Banks and other treasurers who bought AAA-rated mortgage-backed subprime US securities felt aggrieved when their assets turned out to be worthless. But they were living in a fool’s paradise if they relied on the ratings instead of doing their own research.

Investors were not the only ones to over- rely on rating agencies. Financial regulators, under the Basel II agreement and some EU directives, give ratings an important role in the determination of bank regulatory capital. By incorporating ratings into their requirements, regulators effectively outsourced functions to rating agencies and made it essential for borrowers to have their bond issues rated. A rating became a precondition for an offering on a debt market in contrast to an equity market, where large sums of money are raised without any ratings.

The quality of staff is a long-standing issue. Rating agencies are in regular contact with the major investment houses, which have tended to cherry-pick their good people. The resultant high turnover often saw the promotion of relatively junior, inexperienced staff into positions of responsibility.

The banks, in turn, got knowledge of the agencies’ working methods and became adept at playing them off against each other. New bank recruits were frequently tasked with picking holes in the models they had created in their old jobs. These models were flawed anyway because they assumed that recent history would continue and that, in general, house prices would not fall. Tellingly, hedge funds seldom used them, preferring to rely on their own calculations.

The situation was exacerbated by the fact that the entity being rated paid the fees. This gave rise to an unhealthy conflict of interest.

Credit rating agencies played a pivotal role in fuelling the unsustainable growth of the asset-backed structured finance debt market – a major catalyst for the global financial crisis.

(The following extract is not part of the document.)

Computed values

With PBEsol, we obtain for magnesia(110) surface (22.5 Å thick layer) (remark: doubtful: it includes the strain energy of another functional's geometry) a surface energy σ of 2.53 J m⁻². As measured, MgO (Fm-3m) has a mean surface energy of 1 J/m² (298 K). Calculations on the (100) surface of LuNi2B2C (I4/mmm) (5.1 Å film) with PBE (remark: doubtful: it includes the strain energy of another functional's geometry) yield a surface energy σ of 2.30 J m⁻². With LDA, we obtain for hexagonal tantalum disilicide(0001) surface (4.4 Å thick layer) (remark: doubtful: it includes the strain energy of another functional's geometry) a surface energy σ of 2.48 J m⁻². Calculations on CoNiGeSi(110) surface (Pmm2, #25) (8.9 Å thick layer) with PBEsol yield a surface energy σ of 1.25 J m⁻². With PBE+D3, we obtain for In2AlSb2As(11-20) surface (P3m1, #156) (8.9 Å thick layer) (remark: doubtful: it includes the strain energy of another functional's geometry) a surface energy σ of 0.56 J m⁻². Calculations on the (010) surface of Pt2GeSi (Pmc21) (18.0 Å film) with r2SCAN (remark: doubtful: it includes the strain energy of another functional's geometry) yield a surface energy σ of 1.82 J m⁻². Calculations on wurtzite boron phosphide(11-20) surface (11.2 Å thick layer) with LAK (remark: doubtful: it includes the strain energy of another functional's geometry) yield a surface energy σ of 1.71 J m⁻². Calculations on CsCrS2(11-20) surface (R-3m, #166) (7.3 Å thick layer) with LDA (remark: doubtful: it includes the strain energy of another functional's geometry) yield a surface energy σ of 0.55 J m⁻². Calculations on MnFeNi2(110) surface (P4/mmm, #123) (3.7 Å thick layer) with PBEsol (remark: doubtful: it includes the strain energy of another functional's geometry) yield a surface energy σ of 2.75 J m⁻². With PBE, we obtain for orthorhombic lanthanum tantalate(010) surface (15.0 Å thick layer) a surface energy σ of 0.66 J m⁻². Calculations on Pt3PdBi8(0001) surface (R-3, #148) (7.8 Å thick layer) with PBE yield a surface energy σ of 0.68 J m⁻². With PET-OMAD-S (machine-learned potential), we obtain for SrCaOsH6(110) surface (F-43m, #216) (5.2 Å thick layer) a surface energy σ of 0.61 J m⁻². With PBEsol, we obtain for rhombohedral copper scandium oxide(10-10) surface (5.5 Å thick layer) a surface energy σ of 1.38 J m⁻². With PBEsol, we obtain for the (100) surface of SrRuO3 (Pnma) (5.5 Å film) a surface energy σ of 1.14 J m⁻². Calculations on TiPdSi2(010) surface (Pmc2_1, #26) (9.5 Å thick layer) with PBEsol yield a surface energy σ of 1.55 J m⁻². With WC, we obtain for MnZnO2(11-20) surface (P-6m2, #187) (7.1 Å thick layer) (remark: not the ground state; doubtful: it includes the strain energy of another functional's geometry) a surface energy σ of 1.06 J m⁻². Calculations on the (100) surface of TaNbN (P4/nmm) (7.8 Å film) with PBE (remark: doubtful: it includes the strain energy of another functional's geometry) yield a surface energy σ of 2.37 J m⁻². With optB88-vdW, we obtain for TiNbO4(100) surface (Cmmm, #65) (10.0 Å thick layer) (remark: doubtful: it includes the strain energy of another functional's geometry) a surface energy σ of 1.18 J m⁻². With SevenNet-l3i5 (machine-learned potential), we obtain for the (010) surface of orthorhombic PtSi (Pnma) (3.6 Å film) a surface energy σ of 1.13 J m⁻². Calculations on strontium hexaboride(311) surface (Pm-3m, #221) (3.8 Å thick layer) with PBEsol+D3 (remark: doubtful: it includes the strain energy of another functional's geometry) yield a surface energy σ of 2.44 J m⁻². Calculations on the (100) surface of VNbO4 (Imm2) (6.0 Å film) with PET-OMat-S (machine-learned potential) yield a surface energy σ of 0.37 J m⁻². Calculations on LiAgTa2Te6(010) surface (C2/m, #12) (3.7 Å thick layer) with PBE (remark: doubtful: it includes the strain energy of another functional's geometry) yield a surface energy σ of 0.29 J m⁻². With PBEsol, we obtain for MnP-type nickel germanide(001) surface (8.6 Å thick layer) a surface energy σ of 1.69 J m⁻². Calculations on ordered W0.5Mo0.5(010) surface (Cmmm, #65) (13.5 Å thick layer) with PBE yield a surface energy σ of 3.03 J m⁻².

Many people wrongly believed that ratings were interchangeable, ie that a AAA-rated country was the same as a AAA-rated mortgage-backed security. They bought ever-more innovative and complex securities believing they knew what they were doing. Agencies churned out ratings, not really knowing what they were doing either.

This allowed the market for these new- fangled products to explode, generating huge profits for the banks that originated the securities and the agencies that rated them. Agencies did this without checking the accuracy of the information they were given – they were under no obligation to do so. Nor did they look at the original loans underlying the securities. They took a statistical, probability approach to default ratios, and did not pretend to have lending expertise.

Banks no longer had to wait 20 years for borrowers to repay. They bundled the mortgages, got the package rated and sold it on, recycling the cash into fresh loans. Irish banks had little exposure to US subprime debt but did raise almost €40 billion from such securitisations. But for this, mortgage credit outstanding would now be €110 billion instead of €150 billion. Who knows how the housing market would have developed had this extra funding not been available.

Fees for the more complex structured products were three times the standard rate. Moody’s had the highest profit margin of any SP 500 company five years in a row. Its share price peaked in 2006 at almost six times its 2000 level. This outpaced even Anglo Irish Bank, which rose 5.3-fold in the same period.

It all ended in disaster, typified, perhaps, by the fact that Lehman Brothers had an investment-grade rating right up until it filed for bankruptcy. Credit Suisse had $340 million (€270 million) of AAA-rated collateralised debt obligations – 37 per cent of them defaulted.

Once the tide turned, agencies indulged in an orgy of downgrading, which continues with the recent moves on Greece and Spain that so irritated the EU.

When he was European internal market commissioner, Charlie McCreevy promised to reform rating agencies, but quietly dropped the idea. The US is into a new round of congressional public hearings on the subject. Already these have found that the big two were unduly influenced, and wilfully ignored signs of fraud.

In 2007, an internal Moody’s e-mail described some of the structured products it rated as “weapons of mass destruction”.

The US has introduced modest changes. The EU has again promised action. So far, there has been little of that on either side of the Atlantic.